▶ **TASK PROMPT**
Of the entries below, return exactly those lines that fall between the one containing "NpB12 (neptunium dodecaboride);" and the one containing "Ga4NPAs2(100); I-42m; t_film", the two end lines included.

[Dataset entries]

* * *

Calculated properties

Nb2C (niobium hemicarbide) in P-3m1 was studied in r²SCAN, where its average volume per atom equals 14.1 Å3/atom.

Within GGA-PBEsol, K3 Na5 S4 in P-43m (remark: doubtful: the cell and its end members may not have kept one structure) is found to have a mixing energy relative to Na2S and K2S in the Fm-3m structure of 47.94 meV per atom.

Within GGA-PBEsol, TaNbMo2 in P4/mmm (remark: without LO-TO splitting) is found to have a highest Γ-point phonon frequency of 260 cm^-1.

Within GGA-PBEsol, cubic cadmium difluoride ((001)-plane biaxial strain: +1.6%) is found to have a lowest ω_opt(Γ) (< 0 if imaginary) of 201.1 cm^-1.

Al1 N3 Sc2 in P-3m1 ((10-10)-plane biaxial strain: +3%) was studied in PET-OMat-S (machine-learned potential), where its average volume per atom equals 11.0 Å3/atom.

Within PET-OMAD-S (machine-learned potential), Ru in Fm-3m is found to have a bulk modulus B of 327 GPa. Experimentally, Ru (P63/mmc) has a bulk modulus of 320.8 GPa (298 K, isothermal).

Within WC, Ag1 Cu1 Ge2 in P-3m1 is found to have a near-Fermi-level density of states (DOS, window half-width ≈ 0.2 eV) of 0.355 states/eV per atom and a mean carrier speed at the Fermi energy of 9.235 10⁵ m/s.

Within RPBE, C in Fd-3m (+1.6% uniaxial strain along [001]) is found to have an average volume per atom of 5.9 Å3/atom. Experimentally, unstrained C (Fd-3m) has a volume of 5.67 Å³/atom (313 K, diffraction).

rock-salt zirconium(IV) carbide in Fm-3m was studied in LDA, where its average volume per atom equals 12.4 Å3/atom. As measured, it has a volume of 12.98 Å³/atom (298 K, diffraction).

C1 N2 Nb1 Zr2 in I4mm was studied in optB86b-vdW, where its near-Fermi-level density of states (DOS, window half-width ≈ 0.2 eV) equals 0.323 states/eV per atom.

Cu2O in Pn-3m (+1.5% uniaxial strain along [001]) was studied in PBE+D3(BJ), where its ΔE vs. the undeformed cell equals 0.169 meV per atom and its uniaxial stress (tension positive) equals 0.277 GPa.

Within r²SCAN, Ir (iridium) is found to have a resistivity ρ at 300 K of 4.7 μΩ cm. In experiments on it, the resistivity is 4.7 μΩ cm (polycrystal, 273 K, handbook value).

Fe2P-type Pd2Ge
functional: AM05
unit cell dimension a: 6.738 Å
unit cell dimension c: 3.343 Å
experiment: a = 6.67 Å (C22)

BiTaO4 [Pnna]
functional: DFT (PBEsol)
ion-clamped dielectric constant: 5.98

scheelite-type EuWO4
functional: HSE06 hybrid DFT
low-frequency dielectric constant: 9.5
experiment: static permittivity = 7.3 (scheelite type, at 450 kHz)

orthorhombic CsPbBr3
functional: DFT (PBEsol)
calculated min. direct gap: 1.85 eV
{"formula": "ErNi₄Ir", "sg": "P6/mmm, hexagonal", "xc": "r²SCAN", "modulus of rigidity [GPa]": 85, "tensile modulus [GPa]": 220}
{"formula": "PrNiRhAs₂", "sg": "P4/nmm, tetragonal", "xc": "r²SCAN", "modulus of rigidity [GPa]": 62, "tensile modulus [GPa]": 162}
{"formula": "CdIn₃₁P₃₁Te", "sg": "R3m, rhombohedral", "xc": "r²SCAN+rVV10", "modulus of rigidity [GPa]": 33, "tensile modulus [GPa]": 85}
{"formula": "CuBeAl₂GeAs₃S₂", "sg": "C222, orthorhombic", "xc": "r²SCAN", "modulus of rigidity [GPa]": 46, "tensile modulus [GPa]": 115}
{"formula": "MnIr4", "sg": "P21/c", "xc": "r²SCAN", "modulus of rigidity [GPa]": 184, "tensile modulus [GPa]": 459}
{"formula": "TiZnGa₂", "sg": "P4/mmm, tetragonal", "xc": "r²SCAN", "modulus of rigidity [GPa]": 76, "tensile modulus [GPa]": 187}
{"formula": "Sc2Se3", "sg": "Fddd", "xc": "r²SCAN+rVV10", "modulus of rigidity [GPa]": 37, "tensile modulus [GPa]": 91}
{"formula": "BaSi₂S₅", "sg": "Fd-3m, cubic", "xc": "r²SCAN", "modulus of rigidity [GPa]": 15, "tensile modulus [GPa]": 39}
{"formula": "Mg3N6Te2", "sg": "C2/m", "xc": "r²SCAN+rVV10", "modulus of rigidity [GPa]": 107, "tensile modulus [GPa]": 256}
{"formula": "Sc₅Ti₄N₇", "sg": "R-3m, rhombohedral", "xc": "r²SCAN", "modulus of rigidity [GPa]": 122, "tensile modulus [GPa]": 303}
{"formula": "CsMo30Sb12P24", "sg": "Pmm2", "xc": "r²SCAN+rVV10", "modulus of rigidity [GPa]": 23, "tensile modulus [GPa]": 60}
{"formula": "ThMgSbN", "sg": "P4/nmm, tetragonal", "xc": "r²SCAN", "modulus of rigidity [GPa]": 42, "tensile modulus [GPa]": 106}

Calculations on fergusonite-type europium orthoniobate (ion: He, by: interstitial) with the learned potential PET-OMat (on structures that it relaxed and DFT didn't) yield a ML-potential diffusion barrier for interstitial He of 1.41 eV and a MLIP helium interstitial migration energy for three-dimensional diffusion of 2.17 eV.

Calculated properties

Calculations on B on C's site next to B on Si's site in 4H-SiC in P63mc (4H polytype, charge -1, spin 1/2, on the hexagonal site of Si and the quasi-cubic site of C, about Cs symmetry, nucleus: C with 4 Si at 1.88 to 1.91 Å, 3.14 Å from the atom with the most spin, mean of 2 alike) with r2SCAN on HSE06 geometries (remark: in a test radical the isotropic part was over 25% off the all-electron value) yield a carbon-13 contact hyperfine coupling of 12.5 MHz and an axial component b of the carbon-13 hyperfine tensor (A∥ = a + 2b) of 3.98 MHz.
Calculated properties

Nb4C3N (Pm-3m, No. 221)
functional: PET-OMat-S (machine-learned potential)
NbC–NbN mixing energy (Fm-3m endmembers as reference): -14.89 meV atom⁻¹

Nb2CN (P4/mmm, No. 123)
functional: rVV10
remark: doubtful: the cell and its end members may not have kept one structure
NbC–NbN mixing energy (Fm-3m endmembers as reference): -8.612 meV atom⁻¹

* * *

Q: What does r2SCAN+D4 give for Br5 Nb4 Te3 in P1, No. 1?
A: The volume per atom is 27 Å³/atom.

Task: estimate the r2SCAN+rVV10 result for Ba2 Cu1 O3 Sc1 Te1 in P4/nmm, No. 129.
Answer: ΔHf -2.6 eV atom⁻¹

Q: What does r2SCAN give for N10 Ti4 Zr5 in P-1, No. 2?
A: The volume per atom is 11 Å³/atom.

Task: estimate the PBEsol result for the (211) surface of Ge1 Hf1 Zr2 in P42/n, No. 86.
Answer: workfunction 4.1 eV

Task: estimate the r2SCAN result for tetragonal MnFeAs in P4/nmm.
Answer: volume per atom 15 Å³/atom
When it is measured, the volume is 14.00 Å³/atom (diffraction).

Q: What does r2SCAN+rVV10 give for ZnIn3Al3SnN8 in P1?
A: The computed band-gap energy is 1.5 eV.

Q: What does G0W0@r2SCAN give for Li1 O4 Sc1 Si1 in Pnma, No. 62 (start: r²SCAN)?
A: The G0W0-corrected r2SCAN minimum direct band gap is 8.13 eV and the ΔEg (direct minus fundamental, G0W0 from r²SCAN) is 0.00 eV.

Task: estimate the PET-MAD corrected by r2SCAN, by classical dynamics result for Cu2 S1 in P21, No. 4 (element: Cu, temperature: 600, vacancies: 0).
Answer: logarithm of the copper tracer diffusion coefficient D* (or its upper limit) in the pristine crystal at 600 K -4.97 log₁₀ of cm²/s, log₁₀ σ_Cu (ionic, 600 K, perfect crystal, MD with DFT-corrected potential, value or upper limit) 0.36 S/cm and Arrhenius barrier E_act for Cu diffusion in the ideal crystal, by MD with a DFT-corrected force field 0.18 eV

* * *

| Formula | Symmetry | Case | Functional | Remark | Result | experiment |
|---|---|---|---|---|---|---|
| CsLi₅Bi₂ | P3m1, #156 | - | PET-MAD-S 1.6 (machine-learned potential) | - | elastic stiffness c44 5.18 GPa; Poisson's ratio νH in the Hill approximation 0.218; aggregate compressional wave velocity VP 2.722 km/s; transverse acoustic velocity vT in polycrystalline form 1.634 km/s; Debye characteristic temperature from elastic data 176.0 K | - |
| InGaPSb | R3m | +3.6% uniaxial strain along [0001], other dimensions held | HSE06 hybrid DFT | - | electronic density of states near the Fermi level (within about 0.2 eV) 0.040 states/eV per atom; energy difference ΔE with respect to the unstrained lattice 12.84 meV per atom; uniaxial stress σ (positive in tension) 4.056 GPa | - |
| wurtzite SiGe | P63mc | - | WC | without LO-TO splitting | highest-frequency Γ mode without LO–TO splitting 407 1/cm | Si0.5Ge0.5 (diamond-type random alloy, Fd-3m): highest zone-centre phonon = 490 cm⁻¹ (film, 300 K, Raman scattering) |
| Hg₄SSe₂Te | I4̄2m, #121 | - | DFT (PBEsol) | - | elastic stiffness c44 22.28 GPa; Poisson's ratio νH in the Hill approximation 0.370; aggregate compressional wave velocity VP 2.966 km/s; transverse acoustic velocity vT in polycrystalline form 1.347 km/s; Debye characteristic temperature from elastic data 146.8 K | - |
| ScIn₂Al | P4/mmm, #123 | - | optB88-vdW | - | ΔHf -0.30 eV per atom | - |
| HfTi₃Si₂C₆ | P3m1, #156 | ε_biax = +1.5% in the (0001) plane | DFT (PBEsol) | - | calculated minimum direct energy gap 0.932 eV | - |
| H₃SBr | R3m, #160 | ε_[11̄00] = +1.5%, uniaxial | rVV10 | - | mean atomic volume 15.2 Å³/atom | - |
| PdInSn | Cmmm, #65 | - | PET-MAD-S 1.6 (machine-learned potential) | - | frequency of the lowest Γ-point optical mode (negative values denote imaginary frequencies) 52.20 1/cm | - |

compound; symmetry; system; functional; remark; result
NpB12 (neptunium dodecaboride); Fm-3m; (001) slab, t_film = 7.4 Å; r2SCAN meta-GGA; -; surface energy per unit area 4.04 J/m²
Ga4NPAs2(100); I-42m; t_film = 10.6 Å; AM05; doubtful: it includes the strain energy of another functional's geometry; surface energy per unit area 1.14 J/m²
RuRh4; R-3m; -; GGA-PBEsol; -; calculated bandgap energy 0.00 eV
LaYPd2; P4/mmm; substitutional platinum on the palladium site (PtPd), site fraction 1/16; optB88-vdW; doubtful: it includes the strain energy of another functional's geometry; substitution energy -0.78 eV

* * *

▶ **SOLUTION TO THE EXERCISE**
NpB12 (neptunium dodecaboride); Fm-3m; (001) slab, t_film = 7.4 Å; r2SCAN meta-GGA; -; surface energy per unit area 4.04 J/m²
Ga4NPAs2(100); I-42m; t_film = 10.6 Å; AM05; doubtful: it includes the strain energy of another functional's geometry; surface energy per unit area 1.14 J/m²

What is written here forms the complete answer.